Be: (v) to exist.Dictionary B

Since we all exist because our parents got horny, we may want to come along and glamorize the story a little bit. Otherwise, we occasionally are overwhelmed by the futility of life, and may even wonder why we were born in the first place.

This demands a certain amount of arrogance.

Since having a baby is so easy that even dumb people accomplish it, we can’t exactly stomp around and claim that we are part of some sort of cosmic eruption or heavenly proclamation.

Finding a “be” is what is necessary to make us content.

And without contentment, we stop being happy, which makes us annoying and causes other people to wish we’d never been born,

I’m not quite sure which is worse–is it my self-doubt concerning my value, or whether everyone around me doubts my value?

So how do you find your be in a C minus world?

How do you discover how to translate a collision of chromosomes into a beautiful, chromatic, climbing scale of living glory?

1. Never think you’re better than anyone else.

Since we all came from an egg, we should all work on being “good eggs.”

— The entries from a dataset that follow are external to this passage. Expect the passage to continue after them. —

Relaxed structures from a DFT study of Re on Mg's site in MgO (Fm-3m)

They can include metastable forms and reference structures, such as a clean host or a free molecule. Learned potentials proposed many of the starting structures, and made any amorphous part.

A periodic cell (Mg38O39Re, charge +2, net moment 3 μB), relaxed in HSE06:
78
Lattice="-6.306 4.204 6.306 -6.306 -6.306 4.204 6.306 4.204 6.306" pbc="T T T"
O 0 -0.003 2.034
O -2.092 -2.094 2.087
Mg -2.148 -0.001 2.144
Mg -4.156 -4.16 4.199
O -4.211 -2.105 4.199
Mg -2.1 -2.101 4.2
Mg -4.204 -0.002 4.203
O -2.093 -0.001 4.199
Mg 0.001 0.001 4.242
O -4.212 2.11 4.21
Mg -2.099 2.1 4.203
O 0.001 2.087 4.199
Mg 2.101 2.1 4.202
Mg -6.305 -4.165 6.349
O -4.212 -4.216 6.291
O -6.305 -2.117 6.292
Mg -4.204 -2.104 6.299
O -2.093 -2.105 6.303
Mg -6.305 -0.044 6.305
O -4.211 -0.001 6.302
Mg -2.1 -0.005 6.301
O 0.001 -0.011 6.314
Mg -4.156 2.054 6.302
O -2.103 2.108 6.305
Mg 0.001 2.105 6.301
O 2.105 2.108 6.305
O -6.305 2.164 6.3
Re -6.303 4.199 6.303
O -8.408 -2.107 8.411
Mg -6.305 -2.103 8.408
O -4.202 -2.107 8.411
Mg -2.148 -2.105 8.358
Mg -8.405 -0.005 8.403
O -6.305 -0.001 8.391
Mg -4.205 -0.005 8.403
O -2.092 -0.012 8.414
Mg 0.001 0.046 8.362
Mg -6.305 2.053 8.444
O -4.212 2.11 8.393
Mg -2.099 2.103 8.404
O 0.001 2.1 8.416
Mg 2.101 2.103 8.404
Mg -4.156 4.203 8.449
O -2.103 4.206 8.396
Mg 0.001 4.201 8.399
O 2.104 4.205 8.396
O -10.573 -2.104 10.505
Mg -8.364 -2.104 10.505
O -6.305 -2.104 10.506
Mg -4.246 -2.104 10.506
O -2.037 -2.103 10.506
O 0.001 -0.066 10.506
O -8.408 -0.009 10.502
Mg -6.305 -0.007 10.507
O -4.202 -0.009 10.502
Mg -2.148 0.044 10.505
O -6.305 2.109 10.492
Mg -4.204 2.103 10.506
O -2.093 2.099 10.505
Mg 0.001 2.142 10.503
O -4.211 4.203 10.504
Mg -2.1 4.202 10.508
O 0.001 4.215 10.515
O -2.092 6.315 10.516
Mg 0.001 6.263 10.459
Mg -8.405 -0.002 12.605
O -6.305 0.011 12.609
Mg -4.205 -0.002 12.604
O -2.092 -0.012 12.597
Mg -6.305 2.098 12.565
O -4.211 2.099 12.609
Mg -2.1 2.1 12.605
Mg -4.204 4.199 12.607
O -2.093 4.203 12.608
Mg -2.148 6.259 12.608
Mg -4.155 2.099 14.663
O -4.212 4.192 14.72
O -6.304 2.101 14.773

A periodic cell (Mg38O39Re, charge +1, net moment 2 μB), relaxed in HSE06:
78
Lattice="-6.306 4.204 6.306 -6.306 -6.306 4.204 6.306 4.204 6.306" pbc="T T T"
O -2.097 -2.097 2.091
Mg -2.123 -0.001 2.137
O 0.001 -0.002 2.127
Mg -4.181 -4.166 4.199
O -4.203 -2.099 4.197
Mg -2.098 -2.102 4.2
Mg -4.205 -0.002 4.202
O -2.101 0.001 4.204
Mg 0.001 0.001 4.226
O -4.207 2.107 4.206
Mg -2.098 2.102 4.203
O 0.001 2.101 4.204
Mg 2.1 2.102 4.203
Mg -6.305 -4.194 6.317
O -4.207 -4.212 6.295
O -6.305 -2.108 6.303
Mg -4.206 -2.104 6.3
O -2.101 -2.107 6.297
Mg -6.305 -0.029 6.305
O -4.203 -0.006 6.304
Mg -2.098 -0.004 6.301
O 0.001 -0.001 6.306
O -6.305 2.071 6.301
Mg -4.181 2.061 6.303
O -2.108 2.107 6.304
Mg 0.001 2.102 6.303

2. Don’t be satisfied with your talent.

Use it and multiply it. Otherwise, you’ll wonder why people don’t appreciate you for doing the same thing you did last year.

3. Be aware.

There is nothing sexier or more powerful, intelligent, profitable and viable than noticing what’s going on around you.

If you take these three things and put them into practice, then you have a chance to not only live a blessed life … but to be instead of not to be.